As for Italian characters, in Close Sesame Farah digs up, by means of Deeriye's recollections, a few scattered pieces of the history of Somalia in the colonial period. We come across various stereotypes of Italian soldiers and officers: arrogant, obtuse, the appropriate caricature of a latter-day, ragged imperialism, aptly embodied in the figure of Governor De Vecchi, one of the founding fathers of Fascism, the grotesque, self-proclaimed Gran Pacificatore (Great Pacifier), with a reputation even in Italy, it should be added, of being rather dense. Neither are the survivors of the colonial era spared: shopkeepers, farmers, restaurant owners who try to cash in on the tinsel grandeur of the past. But the nadir is reached in the devastating portrayal of the Casa d'Italia (Italia House)—“The litter-bin of a deglorified idea, and the Italians have it exclusively for themselves. … The Italians therein lubricate their physical agonies and relax” (NN, 107)—or of the “Italian hipsters,” or finally of the academics from Padua University sent for short terms to teach at the National University, the aftermath of “the days the Italians ran the country like a brothel” (NN, 97). Conversely, Italy is liable to conform to widespread commonplaces, seen through the eyes of Somali visitors as a strike-ridden country (S, 172) where you may still meet people stupidly nostalgic for Fascism, an age when “trains arrived exactly on time” (SSM, 223).
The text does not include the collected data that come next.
First-principles data

When CsPuSnCl6 (C2) is calculated with r2SCAN+rVV10, the theoretical density is 3.58 g/cm³.

When C15 Fe$_{2}$Np (Fd$\bar{3}$m) is calculated with r2SCAN, the theoretical density is 12.3 g/cm³.

We ran r2SCAN on Rb2NaHoF6 (I4/m) and found that its theoretical density is 4.61 g/cm³.

We ran r2SCAN on monoclinic Al$_{4}$Ga$_{5}$Ag$_{2}$ (C2/m) and found that its theoretical density is 5.79 g/cm³.

We ran r2SCAN+U on cubic Mn$_{4}$Cu$_{3}$BaO$_{12}$ (Im$\bar{3}$) and found that its theoretical density is 6.14 g/cm³.

When tetragonal CuBiBa$_{2}$O$_{6}$ (I4/mmm) is calculated with r2SCAN, the theoretical density is 7.52 g/cm³.

We ran r2SCAN on monoclinic Bi$_{5}$LaO$_{9}$ (Cm) and found that its theoretical density is 8.62 g/cm³.

When cubic Bi$_{12}$YO$_{20}$ (I23) is calculated with r2SCAN, the theoretical density is 9.09 g/cm³.

We ran r2SCAN on tetragonal Mo$_{2}$BiAgO$_{8}$ (I$\bar{4}$m2) and found that its theoretical density is 5.74 g/cm³.

When monoclinic NiZnLa$_{2}$O$_{6}$ (C2/m) is calculated with r2SCAN+U (remark: elastically unstable), the theoretical density is 7.19 g/cm³.

We ran r2SCAN on orthorhombic YCa$_{14}$Sr (Amm2) and found that its theoretical density is 1.77 g/cm³.

When Cu2MnF8 (I-42m) is calculated with r2SCAN+U, the theoretical density is 4.85 g/cm³.

We ran r2SCAN+U on monoclinic NiZn$_{2}$TeO$_{6}$ (C2/c) (remark: elastically unstable) and found that its theoretical density is 6.32 g/cm³.

When La3Au2Zn2Ge4 (Immm) is calculated with r2SCAN, the theoretical density is 8.43 g/cm³.

We ran r2SCAN on LiSc(BH$_4$)$_4$ (Ccc2, No. 37) and found that its theoretical density is 0.89 g/cm³.

When tetragonal Pt$_{9}$NiMg$_{2}$ (P4/mmm) is calculated with r2SCAN, the theoretical density is 17.3 g/cm³.

We ran r2SCAN on orthorhombic Ru$_{2}$Ca$_{3}$SrO$_{8}$ (Iba2) and found that its theoretical density is 5.00 g/cm³.

We ran r2SCAN+U on tetragonal Cr$_{2}$ScCaO$_{8}$ (I$\bar{4}$m2) and found that its theoretical density is 3.54 g/cm³.

When Ca2MnRhO6 (P21/m) is calculated with r2SCAN+U, the theoretical density is 5.11 g/cm³.

We ran r2SCAN+U on monoclinic InMnCa$_{2}$O$_{5}$ (P2$_{1}$) and found that its theoretical density is 4.85 g/cm³.

When orthorhombic Cu$_{4}$Co$_{3}$Sc$_{2}$ (Fmmm) is calculated with r2SCAN, the theoretical density is 7.24 g/cm³.

When La2ZnTiO6 (R-3) is calculated with r2SCAN, the theoretical density is 6.59 g/cm³.

When orthorhombic Ga$_{2}$ZnSrGe (Imm2) is calculated with r2SCAN, the theoretical density is 5.87 g/cm³.

When MgIr6P4 (P-6m2) is calculated with r2SCAN, the theoretical density is 13.9 g/cm³.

The crucial Italian character is undoubtedly Sandra in Sardines, the young woman met by Medina, Nasser, and Samater in Milan, and a recognized leader of the Sessantotto. A dogmatic Marxist-Leninist, Sandra is the granddaughter of the former Vice-Governor-General of Italian Somaliland, De Felice. Farah provides an extraordinarily subtle and cogent portrait of the scion of an upper-class or possibly aristocratic dynasty in her haughty and supercilious effort to exercise a concealed guilty conscience by professing a simplistic allegiance to revolution: “My grandfather was a colonialist. Your grandfather dealt in slaves. We're different. We may disagree ideologically, you and I. The question may be reduced to whether you are extreme left or I am” (206). When officially invited to Somalia to report on the socialist revolution for an Italian leftist newspaper, Sandra, “who had never set foot in Africa before,” pretends she can understand Africa “in a week” (208), and she lectures Medina as she used to do in Milan. She obstinately clings to her ideological fetish, to her unmitigated self-indulgence, to her self-satisfaction, becoming almost a harsh, sarcastic caricature. In the eyes of Medina, who is painstakingly trying to readjust to the distressful state of affairs in Somalia and to rethink the notion of truth itself, Sandra seems to entertain an unshakable belief that she alone “can say how things are, write the truth.” The mirror relationship is being reversed, and actually Sandra looks down on Somalia moving “in this hall of mirrors, … talking narcissistically on and on and on and on, whereas Africa was the ghost which never cast back an image” (208). Hers is the updated version of colonialism, and she becomes the harbinger of an abusive truth consciously or unconsciously aimed at repossessing the heart of darkness.

Notes

  1. Nuruddin Farah, Sardines, London, Allison & Busby, 1981 (reprinted London, Heinemann, 1982), p. 199. All subsequent references are to the Heinemann edition and are cited in the text using the abbreviation S.

  2. Nuruddin Farah, Close Sesame, London, Allison & Busby, 1983, p. 47. All subsequent references are to this edition and are cited in the text using the abbreviation CS.

  3. Nuruddin Farah, A Naked Needle, London, Heinemann, 1976, p. 10. All subsequent references are to this edition and are cited in the text using the abbreviation NN.

  4. Nuruddin Farah, Sweet and Sour Milk, London, Allison & Busby, 1979 (reprinted London, Heinemann, 1980). All subsequent references are to the Heinemann edition and are cited in the text using the abbreviation SSM.